The decision by state-run Chinese banks to halt dealings with certain North Korean financial entities is set to have a significant psychological and economic impact on Pyongyang.

On the 7th, Bank of China announced that it would close accounts held by Chosun Trade Bank (Foreign Trade Bank) and halt all financial transactions with it. Since then, other Chinese state banking entities including China Construction Bank have apparently ceased business dealings with North Korean financial entities as well. The banks did so in accordance with guidance handed down by the China Banking Regulatory Commission, and as such is actually a policy of the Chinese government.
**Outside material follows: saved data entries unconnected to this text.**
DFT results

- Mg4PtCu (I422), Pt_Cu^{0}, 48-atom cell, μ_i = μ_i(pure element): PET-OMAD-S (machine-learned potential) formation enthalpy -1.47 eV
- Sr5Au2Ga (Fmmm), Hg_Ga, sublattice concentration 1/4: HISS average DOS within approximately ±0.4 eV of the Fermi level 0.588 states/eV per atom
- Mn4Ir2Rh4Pt2AlGa3 (Fmm2): HSE06 (remark: doubtful: it includes the strain energy of another functional's geometry) E_mix (ref. Mn2IrRh2PtAl2 and Mn2IrRh2PtGa2, both P-4m2) -0.578 meV per atom
- WVO4 (Pmn21), (100) surface, 7.0 Å film: r²SCAN+rVV10 average DOS within approximately ±0.2 eV of the Fermi level 0.248 states/eV per atom, spin polarisation near the Fermi level 91.96 %, largest local spin magnetic moment μ_spin 1.707 Bohr magnetons
- Au13Cu3 (Amm2), neutral Cu vacancy (next to 10 Au and 2 Cu), 32-atom cell, Cu-rich: MACE-MPA-0 (machine-learned potential) formation enthalpy 0.50 eV
- Fe4ZnGa (C2/m), (1 0 0)-oriented surface, 10.5-Å-thick slab: HSE06 calculated band gap E_g 0.00 eV
- P2S3 (Pnma): r²SCAN+D3(BJ) cell volume per atom 20.3 Å3/atom
- LaCoGeN (P4/nmm), (100) surface, 5.7 Å film: r2SCAN magnetic moment 0.37 μB/atom
- MgYAlGe2 (P3m1): r²SCAN+SOC (remark: doubtful: it includes the strain energy of another functional's geometry) formation energy from the elements -0.59 eV atom⁻¹
- Y3PSb2 (I4/mmm), (1 0 0)-oriented surface, 6.3-Å-thick slab: PBEsol specific surface energy 1.28 J/m²
- Mo3Ru2Ni (P-6m2), neutral Ru vacancy, 54-atom cell, from the pure elements: HSE06 (remark: doubtful: it includes the strain energy of another functional's geometry) formation enthalpy 3.20 eV
- Hf2TaMoSi2 (Pmc21), vanadium replacing tantalum, sublattice concentration 1/4: PET-MAD-S 1.6 (machine-learned potential) substitution energy E_sub -0.03 eV
- NbO (Pm-3m): HSE06 calculated band gap E_g 0.00 eV [experiment: band gap 0 eV (NaCl type, a metal, no gap)]
- Cd3ZnS3Te (P1): evGW0@r²SCAN calculated largest eigenvalue gap in the neighborhood of the Fermi level 1.510 eV, calculated HOMO-LUMO gap 1.510 eV
- RuNiCu2 (R3m), (11-20)-oriented surface, 6.4-Å-thick slab: SevenNet-0 (machine-learned potential) specific surface energy 1.85 J/m²
- Y5Ni2As (Fmmm), neutral Y interstitial, 32-atom cell, from the pure elements: r²SCAN+rVV10 (remark: doubtful: it includes the strain energy of another functional's geometry) formation enthalpy 3.26 eV
- MgPSe3 (R-3), freestanding sheet, 2 monolayers: HSEsol EA 3.61 eV
- Fe5Pt3 (Cmmm), neutral Fe-on-Pt antisite (next to 8 Fe and 4 Pt), 32-atom cell: OFR2 average DOS within approximately ±0.4 eV of the Fermi level 0.840 states/eV per atom, spin polarisation near the Fermi level -57.24 %, total magnetization of the cell 64.63 Bohr magnetons, largest local spin magnetic moment μ_spin 2.945 Bohr magnetons
- TaV3Ga2C2 (P3m1): PBEsol single-crystal elastic constant C33 314.6 GPa, single-crystal elastic constant C44 150.9 GPa, Poisson's ratio (Voigt–Reuss–Hill average) 0.226
- Zn4Te3Se (I4mm): r²SCAN+rVV10+SOC formation energy from the elements -0.44 eV atom⁻¹
- ZrTiPd2Cu2Al2 (P-4m2), neutral Ti-on-Zr antisite, 32-atom cell, from the pure elements: PET-OMAD-S (machine-learned potential) formation enthalpy 0.28 eV
- RhAgTe4 (P2/m): HSE06 calculated band gap E_g 0.00 eV
- Zn4Ga5Al2 (C2/m), (0 0 1)-oriented surface, 12.1-Å-thick slab: N12 average DOS within approximately ±0.2 eV of the Fermi level 0.377 states/eV per atom
- antifluorite Rb2O, (1 1 0)-oriented surface, 14.2-Å-thick slab: HISS ionization potential (IP) 3.05 eV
First-principles data

We ran rev-vdW-DF2//r2SCAN+rVV10 on the CH₃F/m-HfO₂(1̄11) adsorption system, fluorinated surface with 18.3 fluorine atoms/nm² (coverage 0.76 × 10¹⁴ cm⁻², molecular state) (remark: not checked against measurements; the surface is metastable, as it has a lower form; a bond of the surface opens) and found that its adsorption energy (negative if bound) is -0.53 eV.
We ran DD-PBE0 on HSE06 geometries on a substitutional Sn impurity next to C in an interstitial position in silicon (Si) (charge +1, spin 1/2, about Cs symmetry, nucleus: Si with 1 C at 1.83 Å, 3 Si at 2.33 to 2.65 Å and 1 Sn at 2.70 Å, 1.83 Å from the atom with the most spin) (remark: sensitive to the k-mesh) and found that its net spin on the atom (in its Voronoi cell) is 0.018 electrons.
Simulation summary

compound, case, theory, largest F–Zr–O bond angle [degrees]
gaseous ZrF4(OH2), name: aquatetrafluorozirconium, ωB97X-D3(BJ), 172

The United States had been pushing hard for active Chinese participation in the implementation of financial sanctions since March, and yesterday the Department of State welcomed the action. Spokesperson Patrick Ventrell called the move an effort to implement sanctions. “We welcome steps that increase the sanctions,” he noted. “You know they (China) have a special relationship and a special influence, and we continue to urge them to use that influence to help get North Korea to make better decisions.

In the view of South Korea and the United States, Chinese state-run banks have long been a key lifeline for the Kim regime, providing a means for foreign currency-earning enterprises to perform financial transactions with international partners, and in this way to obtain hard currency funds to pass back to Pyongyang for use in both maintaining the ruling system and weapons development alike.

According to Choi Myung Hae of Samsung Economic Research Institute (SERI), “We can say that this is very symbolic because it means China is cooperating with unilateral U.S. sanctions. In particular, because it targets those banks where doubts have been raised over illegal transactions, which are the target of the U.S. sanctions rather than normal transactions, it looks like something aimed at North Korea’s ruling funds.”

“This case can shake the North Korean system; it only targets their ruling funds and is not related to livelihoods or reform, so for North Korea it is very aggravating,” he added.